--- Prompt ---
According to the cost comparison text, how many qubits are listed for IonQ Forte (reserved)?

--- Passage ---

Cost Comparison (5 Epochs)

Platform	Total Cost	Cost per Epoch	Notes
NVIDIA H100	$0.009	$0.0018	Production ready
NVIDIA A100	$0.010	$0.0020	Most common
NVIDIA V100	$0.012	$0.0024	Older generation
IonQ Simulator	$0.00	$0.00	Free unlimited! ✅
IonQ Aria (real QPU)	$1,152.00	$230.40	25 qubits
IonQ Forte (reserved)	$4,480.00	$896.00	36 qubits

The Honest Truth: When Quantum Makes Sense

✅ Quantum Advantages

1. Cost-Free Exploration 🎊

   • IonQ simulator is completely free
   • Unlimited experimentation and iteration
   • Perfect for research and algorithm development

2. Energy Efficiency 🌱

   • 50-80W vs 400W (GPU)

--- Data excerpts ---
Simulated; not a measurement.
{"formula": "Cs2HgSb4S8", "space_group": "P-1", "property": "Mössbauer parameters", "of": {"nucleus": "121Sb"}, "method": {"name": "r²SCAN+rVV10", "program": "dft", "known_error": "In our tests its isomer shifts missed 16 measured ones by 0.5 mm/s on average, and its quadrupole couplings missed 83 measured ones of various elements, three of them Sb's, by 10% in the median."}, "notes": ["The parameters are for atoms at rest. Velocities are for the γ ray of 37.13 keV. The coupling is eQVzz, for the ground level's tabulated quadrupole moment Q of −543 mb (Stone, IAEA, INDC(NDS)-0833, 2021). A site's number counts its element's sites in the structure's order.", "The isomer shift is against InSb, from the density at the nucleus by a straight line that is fitted to the measured shifts of 16 sites. In our tests that line put InSb itself at +0.47 mm/s, and not at zero. How well it ranks similar crystals hasn't been tested.", "Spin–orbit coupling is left out, which can move the gradients at and beside Hg and Sb. In our tests it moved some heavy elements' by next to nothing, and Bi's in Bi₂Se₃ by over half.", "The remaining notes are on the crystal's structure and ground state.", "The gap in r²SCAN+rVV10 is typically 20 to 30% too narrow, by our tests."], "values": {"sites": {"Sb1": {"isomer_shift_mm_per_s": -4.11, "quadrupole_coupling_mm_per_s": 11.44, "Vzz_1e21_V_per_m2": -26.1, "asymmetry": 0.14, "Vzz_axis": "at 45° to its shortest bond (to S)"}, "Sb2": {"isomer_shift_mm_per_s": -2.85, "quadrupole_coupling_mm_per_s": 12.43, "Vzz_1e21_V_per_m2": -28.4, "asymmetry": 0.24, "Vzz_axis": "at 46° to its shortest bond (to S)"}, "Sb3": {"isomer_shift_mm_per_s": -3.77, "quadrupole_coupling_mm_per_s": 11.74, "Vzz_1e21_V_per_m2": -26.8, "asymmetry": 0.28, "Vzz_axis": "at 53° to its shortest bond (to S)"}, "Sb4": {"isomer_shift_mm_per_s": -4.58, "quadrupole_coupling_mm_per_s": 10.46, "Vzz_1e21_V_per_m2": -23.9, "asymmetry": 0.31, "Vzz_axis": "at 54° to its shortest bond (to S)"}}, "mean_isomer_shift_mm_per_s": -3.83}, "structure": {"cell": {"a": 7.397, "b": 10.677, "c": 11.761, "alpha": 99.04, "beta": 92.97, "gamma": 92.27}, "sites": [["Cs", "2i", 0.2286, 0.3979, 0.379], ["Cs", "2i", 0.245, 0.9758, 0.6168], ["Hg", "2i", 0.3093, 0.3398, 0.7213], ["Sb", "2i", 0.0966, 0.3271, 0.9943], ["Sb", "2i", 0.2085, 0.7567, 0.2803], ["Sb", "2i", 0.2904, 0.0387, 0.109], ["Sb", "2i", 0.3946, 0.67, 0.9442], ["S", "2i", 0.0117, 0.2565, 0.5808], ["S", "2i", 0.0321, 0.1765, 0.1305], ["S", "2i", 0.1749, 0.5396, 0.8054], ["S", "2i", 0.2437, 0.9921, 0.307], ["S", "2i", 0.2923, 0.1846, 0.883], ["S", "2i", 0.3468, 0.4651, 0.1075], ["S", "2i", 0.4569, 0.7228, 0.4146], ["S", "2i", 0.4734, 0.8067, 0.7981]], "relaxed_in": "r²SCAN+rVV10", "starting_structure": "a measured one from the Crystallography Open Database"}, "ground_state": {"method": "r²SCAN+rVV10", "program": "dft", "energy_above_hull_meV_per_atom": 5, "magnetic_order": "none"}, "notes_on_the_results": {"notes": ["By Löwdin's projections, Sb1's valence shell holds 1.79 s and 2.50 p electrons, of which the p orbital along the axis of Vzz holds 1.01 electrons, and the two across it 0.75 each on average; Sb2's valence shell holds 1.73 s and 2.55 p electrons, of which the p orbital along the axis of Vzz holds 1.05 electrons, and the two across it 0.75 each on average; Sb3's valence shell holds 1.79 s and 2.47 p electrons, of which the p orbital along the axis of Vzz holds 1.01 electrons, and the two across it 0.73 each on average. These counts move charge from anions to cations, so they compare only between sites with like neighbours, and to about 0.03 electron. In our tests such counts followed large changes of a gradient, but not always those of about 10%. In a few test crystals an s electron was worth about −19 mm/s of shift, and a p electron +1."]}, "run_times": {"this_property": ["r²SCAN+rVV10 single point with electric field gradients (30 atoms, 48 k-points): 37 s on 16 vCPUs (AMD EPYC).", "r²SCAN+rVV10 single point (30 atoms, 48 k-points): 69 s on 16 vCPUs (AMD EPYC).", "Together these used 28 vCPU-minutes."]}}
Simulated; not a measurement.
{"formula": "MgZnSe2", "space_group": "P-4m2", "property": "point defect", "of": {"defect": "Se on Zn's site"}, "method": {"name": "HSE06 supercell at one k-point, with the atoms relaxed from where r²SCAN+rVV10 left them after a search in PBEsol, and corrected for its size, with r²SCAN+rVV10's changes of energy in a larger supercell of 96 atoms", "program": "VASP 6.6.1, with our DFT code for the band gap and the permittivities, and pydefect 0.10.1 for the correction", "known_error": "This sort of defect wasn't checked systematically, but donors' levels deeper than 0.1 eV were 0.3 eV from measured ones on average, and anion vacancies' 0.5 eV; those tests had no larger supercell and no relaxation in the hybrid."}, "notes": ["Charges from +4 to −2 were calculated, in a supercell of 48 atoms whose images lie 10.8 Å apart. There, at one mean-value k-point, away from Γ, VASP relaxed 24 defect structures with PBEsol, and then, with r²SCAN+rVV10, the best at each charge that the defect held. A relaxation stops, often at its first step in the second functional, once it is predicted to gain under 4 meV more in the first or 8 meV in the second, and that gain is counted. One that runs out of steps may have up to 50 meV left. The size correction (after Kumagai and Oba) uses a static permittivity of 7.8 to 8.1 by axis.", "Only the nearest neighbours are listed, so longer bonds may be left out.", "The remaining notes are on the crystal's structure and ground state.", "The gap in r²SCAN+rVV10 is typically 20 to 30% too narrow, by our tests."], "caution": "Some of these results are doubtful; see the notes after them.", "structure": {"cell": {"a": 4.08, "c": 5.817}, "sites": [["Mg", "1a", 0, 0, 0], ["Zn", "1c", 0.5, 0.5, 0.5], ["Se", "2g", 0, 0.5, 0.2629]], "relaxed_in": "r²SCAN+rVV10", "starting_structure": "an ordered model of a disordered alloy, made by putting other elements into a structure from the Materials Project or the Crystallography Open Database and relaxing it with the learned potential PET-OMat"}, "values": {"host_band_gap_eV": 2.94, "stable_charges": [2, 1, 0, -2], "further_charges_may_be_stable": true, "transition_levels": [{"charges": "+2/+1", "above_valence_band_eV": 0.41, "below_conduction_band_eV": 2.53}, {"charges": "+1/0", "above_valence_band_eV": 0.76, "below_conduction_band_eV": 2.18}, {"charges": "0/-2", "above_valence_band_eV": 1.97, "below_conduction_band_eV": 0.97}]}, "ground_state": {"method": "r²SCAN+rVV10", "program": "our DFT code", "energy_above_hull_meV_per_atom": 30, "magnetic_order": "none"}, "notes_on_the_results": {"notes": ["VASP then relaxed the perfect cell and five of the defect's structures in HSE06, on the same lattice but without dispersion forces. The perfect cell's atoms moved by up to 0.01 Å, which gained 0.00 eV, and the defect's structures were given the same moves beforehand. The valence-band top is the perfect cell's highest level, moved by r²SCAN's step from its k-point to the true top, and the gap of 2.9 eV is HSE06's by our DFT code.", "With r²SCAN+rVV10, VASP also relaxed the states that are stable or nearly so in a larger supercell, of 96 atoms whose images lie 14.2 Å apart, and corrected them likewise. That changed their energies by −0.04 eV at +2, +0.01 eV at +1, +0.05 eV at 0, −0.01 eV at −1 and −0.04 eV at −2. HSE06 wasn't run in that cell, and its energies at those charges are given the same changes.", "As the Fermi level rises through the gap, the defect's charge goes from +2 to +1, then 0, then −2. (+2/+1) lies 0.41 eV above the valence-band top and 2.53 eV below the conduction-band bottom. (+1/0) lies 0.76 eV above the valence-band top and 2.18 eV below the conduction-band bottom. (0/−2) lies 1.97 eV above the valence-band top and 0.97 eV below the conduction-band bottom. It takes more than one electron at once, but there the charge −1 lies 0.03 eV higher, so near that a negative U isn't shown.", "Counting from the valence-band top, the study from r²SCAN+rVV10's energies, in the same gap, has (+2/+1) at 0.35 eV; (+1/0) at 0.79 eV; (0/−1) at 1.90 eV; (−1/−2) at 1.90 eV.", "At a charge of +2, it has 4 Se at 2.51 to 2.58 Å, where Zn had 4 Se at 2.47 Å. At a charge of +1, with one unpaired electron and 84% of the atoms' spin on two Se, it has 4 Se at 2.47 to 3.01 Å, where Zn had 4 Se at 2.47 Å, and lies 0.5 Å off the site. At a charge of 0, it has 3 Se at 2.49 to 2.58 Å, where Zn had 4 Se at 2.47 Å, and lies 0.9 Å off the site. At a charge of −2, it has 2 Se at 2.46 to 2.81 Å and 2 Mg at 2.63 Å, where Zn had 4 Se at 2.47 Å, and lies 1.6 Å off the site, and one Se atom has moved 1.2 Å away from the defect's site.", "The defect's own relaxation in HSE06 gained 0.02 eV at +2, 0.01 eV at +1, 0.02 eV at 0, 0.06 eV at −1 and 0.01 eV at −2.", "The following capture's numbers are only for information, and aren't settled, since one of its two states isn't counted as stable. At a charge of −2 the defect can capture a hole from the valence-band top, which frees 1.94 eV. The atoms then move, by 7.8 amu^½ Å in mass-weighted distance, and give 0.54 eV to phonons, so the emission peaks at 1.40 eV. Of that relaxation, 0.12 eV is the correction for the cell's size, mostly for the ions' polarisation beyond it. The motion and its forces are only those within the cell. By the forces that set off that motion, the phonons' mean energy is 20 meV, and so the Huang–Rhys factor is 26. That makes the band 0.25 eV wide at half its height in the cold, and 0.40 eV at 300 K. The two states' parabolas cross 0.91 eV up, which is the classical barrier to capture without light. Any error in HSE06's gap passes into these energies. This capture is at the level (−1/−2), 1.94 eV above the valence-band top and 1.00 eV below the conduction-band bottom. That isn't among the levels above, since the state at a charge of −1 misses being stable by 0.03 eV where it comes nearest. In that state, with one unpaired electron and 83% of the atoms' spin on two Se, it has 3 Se at 2.48 to 2.99 Å and 1 Mg at 2.91 Å, where Zn had 4 Se at 2.47 Å, and lies 1.2 Å off the site, and one Se atom has moved 0.8 Å away from the defect's site.", "HSE06 often makes so wide a gap too narrow, by a few tenths of an eV or, in the widest, by over 2 eV, so levels may lie further from one edge or both than is given, and one just inside the true gap may be missed.", "The remaining notes are on the crystal's structure and ground state.", "Another structure of this formula, one from Alexandria in space group Pna2_1, lies 6 meV per atom below the crystal."]}, "run_times": {"this_property": ["Our DFT code, r²SCAN single point, 2 runs (4 atoms): 5 s (96 k-points) and 6 s (392 k-points) on 4 vCPUs (AMD EPYC).", "Our DFT code, r²SCAN single point with band energies, 3 runs (4 atoms): from 4 s (96 k-points, bands at 3 k-points) to 8 s (96 k-points, bands at 78 k-points) on 4 vCPUs (AMD EPYC), summing to 17 s.", "Our DFT code, HSE06 single point with band energies (4 atoms, 108 k-points, bands at 1 k-point): 15 s on 16 vCPUs (AMD EPYC).", "Our DFT code, r²SCAN DFPT Γ-point phonons, permittivity and Born charges with their ground state (4 atoms, 150 k-points, further k-points of its own for the field's response): 31 s on 4 vCPUs (AMD EPYC).", "pydefect, finite-size charge corrections, 33 runs: 2 to 3 s each on 4 vCPUs, summing to 69 s.", "Its runs, timed or not, include those on the perfect crystal, and the semilocal search for the defect's structures."]}}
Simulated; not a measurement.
{"formula": "Ca2PaPuO8", "space_group": "Cmmm", "property": "refractive index and optical absorption", "method": {"name": "r²SCAN by independent particles, moved to HSE06's gap, without excitons, local fields, phonons or spin–orbit coupling", "program": "dft", "known_error": "We have no test on magnets, and in our tests on 54 other crystals with direct gaps over 1.2 eV, it missed the refractive index measured below the gap by 3% on average."}, "notes": ["Spin–orbit coupling, which is left out, splits a partly filled f shell, and may change the gap and this spectrum markedly.", "The onsets share the error of HSE06's gap. We have no test on such magnets, and in our tests on four magnetic dioxides of actinides HSE06 missed the measured gap by 0.3 eV on average.", "The remaining notes are on the crystal's structure and ground state.", "Few compounds of Pa have been made, so a missing competing phase is likelier than usual.", "A partly filled 5f shell has several states in r²SCAN, and a calculation can end in one that is up to 0.1 eV per atom above the lowest, with another gap and another ranking of the magnetic orders.", "r²SCAN puts the filled 5f levels of plutonium too high and the empty ones too low, so the real gap may be much wider than r²SCAN's, as it was by 1.5 to 2 eV in our tests of three dioxides.", "With spin–orbit coupling a gap in r²SCAN is usually too narrow, so it needn't be nearer the real one than the gap without.", "r²SCAN can choose the wrong magnetic order, or give one to a crystal that really has none."], "caution": "The crystal's structure or ground state is in some doubt; see the notes after the results.", "structure": {"cell": {"a": 6.939, "b": 7.251, "c": 7.083}, "sites": [["Ca", "4k", 0, 0, 0.2498], ["Pa", "2b", 0.5, 0, 0], ["Pu", "2c", 0.5, 0, 0.5], ["O", "4g", 0.2113, 0, 0], ["O", "4h", 0.2279, 0, 0.5], ["O", "8n", 0, 0.3225, 0.2713]], "relaxed_in": "r²SCAN", "starting_structure": "a calculated one from the Alexandria database"}, "values": {"refractive_index_at_long_wavelengths": 2.11, "electronic_permittivity": 4.46, "refractive_index_at_589_nm": 2.22, "refractive_index_at_589_nm_by_polarisation": {"along a": 2.23, "along b": 2.02, "along c": 2.41}, "birefringence_at_long_wavelengths": 0.314, "birefringence_at_589_nm": 0.39, "abbe_number": null, "onset_of_direct_absorption_at_1_per_μm_eV": 2.73, "onset_above_band_gap_eV": 0.24, "onset_of_direct_absorption_at_10_per_μm_eV": 3.24, "direct_absorption_at_589_nm_per_μm": 0, "efficiency_of_an_ideal_solar_cell_0.5_μm_thick_by_direct_absorption_percent": 6.7}, "ground_state": {"method": "r²SCAN", "program": "dft", "energy_above_hull_meV_per_atom": 68, "magnetic_order": "ferromagnetic", "kind_of_order_is_decided_in_this_method": false}, "notes_on_the_results": {"notes": ["Every transition is moved up by 1.12 eV, which makes the least direct gap 2.48 eV, as in HSE06. That is also its band gap.", "The transition across r²SCAN's least direct gap, at Γ, is forbidden or nearly so: its Kane energy 2|p|²/m is under 0.01 eV. The first transition at that point whose mean Kane energy is 1 eV or more lies 2.72 eV higher.", "Some polarisation reaches 1 per μm at 2.70 eV, and at 3.02 eV all of them do, a spread of 0.32 eV. By axis, it is first reached at 2.71 eV along a, 2.70 eV along b and 3.00 eV along c. In between, the strongest absorption falls back to 1.7 per μm, at 3.01 eV.", "Up to 9 eV, the mean ε₂, smoothed by 0.1 eV, has peaks of 2.7 at 3.5 eV, 2.5 at 4.2 eV, 2.8 at 5.4 eV and 4.3 at 7.4 eV.", "The mean index rises by 0.1183 from 656 to 486 nm, for an Abbe number of 10.3, which doesn't count, since the crystal absorbs at or near those wavelengths.", "Sunlight (AM1.5G) offers 6.4 mA/cm² above the band gap of 2.48 eV, of which a film 500 nm thick on a mirror, with no reflection at its front, absorbs 3.4. With only the radiative loss of a perfect absorber with that gap, a film's efficiency would be 6.7%.", "In a magnet one shift for all transitions is crude, and those within an ion's own shell, which colour many such crystals, are missing. With Pa and Pu, spin–orbit coupling could lower the edge by anything from almost nothing to about 1.2 eV, and no value from this spectrum is corrected for that. If p, d or f levels of Pa and Pu form a band edge, spin–orbit coupling mixes them, which can brighten a weak or forbidden transition, though not one that parity forbids, and can shrink the spread between polarisations. r²SCAN misplaces the f levels of Pa and Pu, so the transitions from or to them are unreliable.", "The remaining notes are on the crystal's structure and ground state.", "The ground state's moments on plutonium are the spins alone, without the orbital moments that spin–orbit coupling brings. The real moments on plutonium, and their order, may be quite different, or they may vanish.", "The magnetic order is undecided, since the lowest states are too close to rank with confidence."]}, "run_times": {"this_property": ["HSE06 single point with band energies, 2 runs (12 atoms, 45 k-points, bands at 7 k-points, spin-polarised): 3.5 to 3.6 min each on 16 vCPUs (Intel Xeon).", "PBEsol+U single point, 2 runs (12 atoms, 16 k-points, spin-polarised): 35 to 36 s each on 4 vCPUs (Intel Xeon).", "PBEsol+U search for the lowest filling of the orbitals (12 atoms, 16 k-points, spin-polarised, light settings): 61 s on 4 vCPUs (Intel Xeon).", "r²SCAN single point with independent-particle optics, 2 runs (12 atoms, 256 k-points, spin-polarised): 54 s (1 k-point for the optics, 51 empty bands) and 3.4 min (72 empty bands, k·p interpolation between the k-points) on 16 vCPUs (Intel Xeon).", "Together these used 3.2 vCPU-hours."]}}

--- Exercise response ---
36 qubits